IT PROMISED to be a routine diplomatic reception. By 8 p.m., several hundred guests at the Japanese ambassador's residence in Lima were sipping pisco sours the favourite local tipple - and crowding round the sushi buffet.
Suddenly a heavy explosion, possibly caused by a rocket hitting an outside wall, stopped the small talk. Moments later, heavy gunfire started up close to the marquee where guests had gathered to celebrate Emperor Akihito of Japan's birthday.
The guests dropped to the ground. For the next 40 minutes we lay terrified as heavily armed guerrillas stalked among us, brandishing automatic rifles pistols, shouting: "Don't lift your head or it'll be shot off."
The guerrillas, many in their early 20s, carried knapsacks filled with grenades. Their organisation - the Tupac Amaru Revolutionary Movement (MRTA) - had been widely written off since its founder-leader Victor Polay was captured in early 1992.
But the storming of the ambassador's residence, involving about 30 guerrillas, has destroyed the assumption that the MRTA is no longer a security threat.
Peruvian security forces seemed ill-prepared for the attack. The embassy compound had been full of security guards but Mr Morihisa Aoki, the Japanese ambassador, said the guerrillas had clambered over a back wall, where no guards had been posted.
Police were yelling orders to the guerrillas from the other side of the compound wall, but their instructions were inaudible. The guerrillas retorted by shouting at the police to find a megaphone.
Later, when the guerrillas were preparing to release women hostages, and a handful of elderly men, police launched tear-gas canisters into the compound.
The guerrillas had gas masks, but we hostages choked and spluttered for half an hour.
Before I was released with the other women hostages I was able to talk for 15 minutes with the guerrilla leader, who called himself Comandante Huerta at 43, the oldest of the militants.
He emphasised the MRTA's concern for Peru's poor and talked out about what he described as the movement's "martyrs".
The operation's prime aim, he said, was to secure the release from prison of MRTA militants in exchange for hostages. If the authorities refused to accede to MRTA demands, "everyone inside this embassy will die," he warned.

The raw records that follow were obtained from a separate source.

Task: estimate the rev-vdW-DF2 result for Nb substituting for one Si atom in the top layer of the Co/Si-terminated CoSi(100) surface.
Answer: height of Nb above the clean surface's top atoms 0.27 Å, displacement of Nb from the lattice site 0.29 Å, distance from Nb to the nearest Co 2.43 Å, distance from Nb to the nearest Si 2.72 Å, Bader charge of Nb 0.96 e and largest displacement of a host atom 0.07 Å

Task: estimate the rev-vdW-DF2 result for a single Nb_Si defect 1.4 Å beneath the Si-terminated NiSi2(111) surface.
Answer: height of Nb above the clean surface's top atoms -1.40 Å, displacement of Nb from the lattice site 0.04 Å, distance from Nb to the nearest Ni 2.40 Å, distance from Nb to the nearest Si 2.64 Å, Bader charge of Nb 1.07 e and largest displacement of a host atom 0.14 Å

Q: What does rev-vdW-DF2 give for Al/Sc-terminated Al3Sc(111) with one Al atom 4.9 Å below the surface replaced by Nb?
A: The height of Nb above the clean surface's top atoms is -4.89 Å, the displacement of Nb from the lattice site is 0.03 Å, the distance from Nb to the nearest Al is 2.83 Å, the distance from Nb to the nearest Sc is 2.92 Å, the Bader charge of Nb is -0.45 e and the largest displacement of a host atom is 0.10 Å.

Q: What does rev-vdW-DF2 give for W(110) with one W atom 4.4 Å below the surface replaced by Nb?
A: The height of Nb above the clean surface's top atoms is -4.41 Å, the displacement of Nb from the lattice site is 0.01 Å, the distance from Nb to the nearest W is 2.76 Å, the Bader charge of Nb is 0.70 e and the largest displacement of a host atom is 0.02 Å.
| Compound | Case | Functional | Remark | Result |
|---|---|---|---|---|
| bare TiN(100) | reaction MoF6 → MoF5* + F* at a full inhibitor layer of acetylacetone (enol) (bound by Hacac → C5H7O2* + ½ H2; 3.4 per nm²), 1.78 nm² cell | r²SCAN+rVV10 | - | Bader net atomic charge of the reacting Ti at the saddle point 2.06 e; Bader net atomic charge of the reacting Mo at the saddle point 2.56 e; Bader net atomic charge of the reacting F at the saddle point -0.72 e |
| bare C54-phase TiSi2(001) | reaction Hf(NMe2)4 → Hf(NMe2)3* + NMe2* (Hf(NMe2)4 = tetrakis(dimethylamido)hafnium) at a full inhibitor layer of pyridine (bound by pyridine → C5H4N* + H*; 3.8 per nm²), 1.57 nm² cell | r²SCAN+rVV10 | an unconfirmed saddle; the inhibitors move aside, over an unknown barrier; the slab has a lower form | Bader net atomic charge of the reacting Ti at the saddle point 1.41 e; Bader net atomic charge of the reacting Hf at the saddle point 2.36 e; Bader net atomic charge of the reacting N at the saddle point -1.19 e |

Within GGA-PBE, the (001) surface of Al₄GeO₈ (space group #12) (slab thickness = 7.6 Å) (remark: doubtful: it includes the strain energy of another functional's geometry) is found to have a γ_surf of 1.26 J/m².
Within PBE+D3(BJ), the (112̄0) surface of ordered Mg₀.₂₅Cd₀.₂₅Zn₀.₅S (space group #156) (slab thickness = 3.9 Å) (remark: doubtful: it includes the strain energy of another functional's geometry) is found to have a γ_surf of 0.63 J/m².
The (112̄0) surface of copper indium oxide (space group #156) (slab thickness = 3.4 Å) was studied in PET-OMat-S (machine-learned potential), where its γ_surf equals 0.45 J/m².
Within GGA-PBEsol, the (001) surface of MnP-type cobalt monophosphide (slab thickness = 8.2 Å) is found to have a γ_surf of 1.81 J/m².
The (11-20) surface of RuCuAl4 (space group R-3m) (8.2 Å film) was studied in revPBE (remark: doubtful: it includes the strain energy of another functional's geometry), where its γ_surf equals 1.34 J/m².
The (010) surface of ordered NiGe₀.₅Si₀.₅ (space group #11) (slab thickness = 5.1 Å) was studied in WC (remark: doubtful: it includes the strain energy of another functional's geometry), where its γ_surf equals 1.91 J/m².
The (001) surface of CoPd (space group #12) (slab thickness = 4.4 Å) was studied in r²SCAN (remark: doubtful: it includes the strain energy of another functional's geometry), where its γ_surf equals 1.77 J/m².
The (010) surface of Pd₇Se₂ (space group #14) (slab thickness = 10.7 Å) was studied in r²SCAN (remark: doubtful: it includes the strain energy of another functional's geometry), where its γ_surf equals 1.11 J/m².
The (110) surface of AgCuAl2 (space group P4mm) (6.0 Å film) was studied in GGA-PBEsol, where its γ_surf equals 1.21 J/m².
The (101̄0) surface of CoCu (space group #164) (slab thickness = 6.5 Å) was studied in MACE-MPA-0 (machine-learned potential), where its γ_surf equals 1.78 J/m².
The (001) surface of YIn₂N₃ (space group #71) (slab thickness = 19.9 Å) was studied in SevenNet-l3i5 (machine-learned potential), where its γ_surf equals 1.57 J/m².
The (001) surface of cubic CsO4Cl (space group F-43m) (4.0 Å film) was studied in LDA (remark: doubtful: it includes the strain energy of another functional's geometry), where its γ_surf equals 0.12 J/m².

We ran PBE on PtAuSn2 (11-20) (P-3m1, trigonal) (8.6 Å thick) and found that its surface energy σ is 0.76 J/m^2. We ran PET-OMAD-S (machine-learned potential) on ordered Mg0.5Cd0.5S (P3m1, trigonal) and found that its average volume per atom is 23.6 Å^3/atom. We ran HSE06@PBE on a nanosheet of ordered SnPtS1.5Se2.5 (Pm, monoclinic) (2-layer slab) (remark: doubtful) and found that its E_vac − E_VBM is 6.15 eV. When ordered Sc0.5In0.5N (P3m1, trigonal) is calculated with PBEsol (remark: without LO-TO splitting), the top zone-centre optical mode is 560 cm^-1. When α-quartz GeO2 is calculated with PBEsol (remark: doubtful), the ⟨dNN⟩ is 1.769 Å and the minimum distance between any two atoms is 1.769 Å. When Al2Cu (Pmmm, orthorhombic) is calculated with PBEsol, the a-axis length is 2.656 Å, the unit-cell edge length b is 3.628 Å, the cell parameter along the c axis is 8.919 Å, the density is 4.542 g/cm³, the ⟨dNN⟩ is 2.644 Å and the minimum distance between any two atoms is 2.641 Å. Experiment gives Al2Cu (θ, I4/mcm) a density of 4.36 g/cm³. When substitutional Pb on the Al site (Pb_Al) in AlSb (P3m1, trigonal) (1 in every 18 substituted) is calculated with PBEsol, the a-axis length is 4.379 Å, the cell parameter along the c axis is 7.187 Å, the average distance from the dopant site to its 4 nearest neighbors is 2.932 Å and the volumetric strain based on volume per atom is 1.771 %. We ran PBE+D3 on the (010) surface of MgCdZn2O4 (Amm2) (11.8 Å film) and found that its calculated VBM–CBM gap is 0.00 eV.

DFT results

When PrPdCu4 (space group F-43m) is calculated with r²SCAN, the volume is 15 Å³ per atom.
We ran PBE on YLaSiCl (space group P3m1) and found that its volume is 28 Å³ per atom.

Asked why the Japanese embassy had been targeted, Comandante Huerta called it an "extreme measure in protest at the constant interference of the Japanese government, which has supported neo-liberal economic policies and violations of human rights".
Agencies add: Mr Roger Church, the number two at the British embassy in Lima, is the only British official being held at the embassy. Mr Church, (50) and married with two teenage sons, has been serving in Peru since 1994 after previous postings to the Gulf, Germany, Ceylon and India.
Britain's ambassador to Peru, Mr John Illman (56), had attended the party but left shortly before the terrorists took over the building. A Foreign Office statement said: "We are very concerned about the situation in Lima and hope that the Peruvian authorities will be able to resolve it quickly and peacefully."
Two top US diplomats left the reception half an hour before the rebels seized it, the State Department said yesterday.
Spokesman Mr Nicholas Burns said the ambassador, Mr Dennis Jell, and his deputy chief of mission, who was not named, had been at the reception on Tuesday evening. "They left about half an hour before the terrorists took over the compound," he said.